Workplace Relations

10 August 2023

 

The gig economy is changing the way we do things in Australia. It has turned our economy on its head. While the convenience that the gig economy has brought is beneficial to many consumers, we always must be asking ourselves: at what price are we willing to pay for this convenience? Because we are seeing across the gig sector Australian workers at times bringing home an hourly rate of less than $10 an hour. There cannot be a single person in Australia who thinks this is acceptable, who thinks this is okay. We have workers in this industry working under unsafe conditions, not paid for the work they do. We have companies circumventing our industrial relations laws—laws which were fought for over many, many decades in this country through blood, sweat and tears. It's not acceptable and we need reform to this sector.
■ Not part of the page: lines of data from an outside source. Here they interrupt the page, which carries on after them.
Output of a DFT surrogate:

crystalline Mo3NbN4/Al2O3 stack; ML-r2SCAN meta-GGA (remark: a learned potential made the glass; this method failed a lab check); Φ_m,eff: 3.6 eV
CrZn/ZrO2 stack; ML-r2SCAN meta-GGA (remark: a learned potential made the glass; this method failed a lab check); Φ_m,eff: 3.9 eV
crystalline NbTiC2 on amorphous ZrO2 with 4.5 O/nm² between them; ML-r2SCAN meta-GGA (remark: a learned potential made the glass; this method failed a lab check); Φ_m,eff: 3.7 eV
Fe3W on amorphous HfO2; ML-r2SCAN meta-GGA (remark: a learned potential made the glass; this method failed a lab check); Φ_m,eff: 4.1 eV
largely disordered CuNb/Al2O3 stack; ML-r2SCAN meta-GGA (remark: a learned potential made the glass; this method failed a lab check); Φ_m,eff: 4.0 eV
Ag3Ca/Al2O3 stack; ML-r2SCAN meta-GGA (remark: a learned potential made the glass; this method failed a lab check); Φ_m,eff: 3.4 eV
Ni3Ca/SiO2 stack; ML-r2SCAN meta-GGA (remark: a learned potential made the glass; this method failed a lab check); Φ_m,eff: 3.2 eV
Sr3Pd/Al2O3 stack; ML-r2SCAN meta-GGA (remark: a learned potential made the glass; this method failed a lab check); Φ_m,eff: 3.2 eV
PdAl/ZrO2 stack; ML-r2SCAN meta-GGA (remark: a learned potential made the glass; this method failed a lab check); Φ_m,eff: 3.9 eV
Ru3Ta on amorphous SiO2; ML-r2SCAN meta-GGA (remark: a learned potential made the glass; this method failed a lab check); Φ_m,eff: 4.2 eV
Ta3Pd on amorphous ZrO2; ML-r2SCAN meta-GGA (remark: a learned potential made the glass; this method failed a lab check); Φ_m,eff: 4.0 eV
Hf3Al/HfO2 stack, with 4.5 interfacial O atoms per nm²; ML-r2SCAN meta-GGA (remark: a learned potential made the glass; this method failed a lab check); Φ_m,eff: 3.6 eV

Neural-network predictions for known or invented materials:

[ML-r²SCAN on a learned potential's paths] Ca₃In₄O₉ (space group No. 35), migration of the calcium vacancy, ion charge: 2, path: the easiest: diffusion barrier = 1.32 eV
Task: estimate the ML-hybrid DFT (HSE06) result for triclinic B9 Rb4 Se9 (110) in P-1 (from the bulk band edges).
Answer: ionization energy 5.0 eV

Task: estimate the ML-DFT (r2SCAN) result for Y4N2Te3 in P21212.
Answer: static permittivity 17

Task: estimate the ML-DFT (r2SCAN) result for W12.7Hf10.9Y4.5Al2.1O69.8 glass (remark: a learned potential made the glass).
Answer: static dielectric constant 13

Q: What does ML-rev-vdW-DF2 give for tetragonal Au3 F22 Nb1 Sn2 in I41/amd?
A: The energy of formation is -2.0 eV/atom.

Task: estimate the ML-DD-RSH-CAM result for a cerium atom occupying a scandium lattice site in orthorhombic O6 Sb1 Sc1 Ti1 in P21212 (remark: further charges may be stable).
Answer: transition level above valence band (+1/0) 3.2 eV

Task: estimate the ML-DFT (r2SCAN) result for In16.3Hf9.5Mg7.9Ga6O60.3 glass (remark: a learned potential made the glass).
Answer: static dielectric constant 15

Task: estimate the ML-DFT (r2SCAN) result for rhombohedral Ba3 O6 Sb1 in R-3.
Answer: shear modulus 20 GPa

Task: estimate the ML-DFT (r2SCAN) result for the interface between Co3V and a-HfO2, with 4.5 O/nm² at the interface (remark: a learned potential made the glass).
Answer: unrelaxed work of separation 3.1 J/m²

Q: What does ML-r²SCAN+rVV10 give for tetragonal TeO2 (110) covered by cubic KZnF3 (100), lattice match 2 (remark: this method failed a lab check)?
A: The work of separation is 0.8 J/m².

Q: What does ML-DFT (r2SCAN) give for amorphous Si62Mg38 oxynitride with 19% N (remark: a learned potential made the glass)?
A: The static dielectric constant is 7.2.

Q: What does ML-r²SCAN+rVV10 give for triclinic H10 K3 Os2 Po6 Y2 Zn6 in P-1 (remark: without LO-TO splitting)?
A: The top optical phonon is 2101 cm-1.

Task: estimate the ML-r²SCAN+rVV10 result for hexagonal Bi1 Li6 Tl2 in P-62m.
Answer: mean linear thermal expansion at 300 K 29 ppm/K

Q: What does ML-HSE06+SOC give for Si0.25Ge0.75/Si0.21875Ge0.78125 on Ge0.96875Sn0.03125(001) (remark: this method failed a lab check)?
A: The hole barrier from the first layer into the second is 0.0 eV.

Task: estimate the ML-RPBE result for rhombohedral Er2 Ge1 S1 (0001) in R-3m.
Answer: adsorption energy of H by RPBE -0.5 eV

Task: estimate the ML model of a learned potential result for amorphous Y60Ge33La7 oxide.
Answer: density 4.8 g/cm³

Task: estimate the ML-r²SCAN+rVV10 with HSE06 band edges result for Fm-3m RbF(100) on I-42m Cu2ZnGeSe4(001).
Answer: valence offset (film less substrate) -4.0 eV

On the weekend, I joined the Transport Workers' Union's Sam McIntosh and Ian Smith in South Australia, many of our members and delegates, workers from the gig economy, truck drivers, taxi drivers, industry representatives, people form across the spectrum of the transport sector calling for reform, saying, 'This is not acceptable that people are paid below the minimum wage. It is not acceptable that people are heading out into what is their workplace unsafe.' The convenience that the gig economy brings to consumers is not going anywhere. That's okay. But what's not okay is for this part of our economy to exist in our industrial relations system, making a mockery of it, making a mockery of the rights workers deserve to have fought for in our industrial relations system. We need reform to the transport sector. We urgently need reform to the gig economy. We won't rest on this side until we deliver it.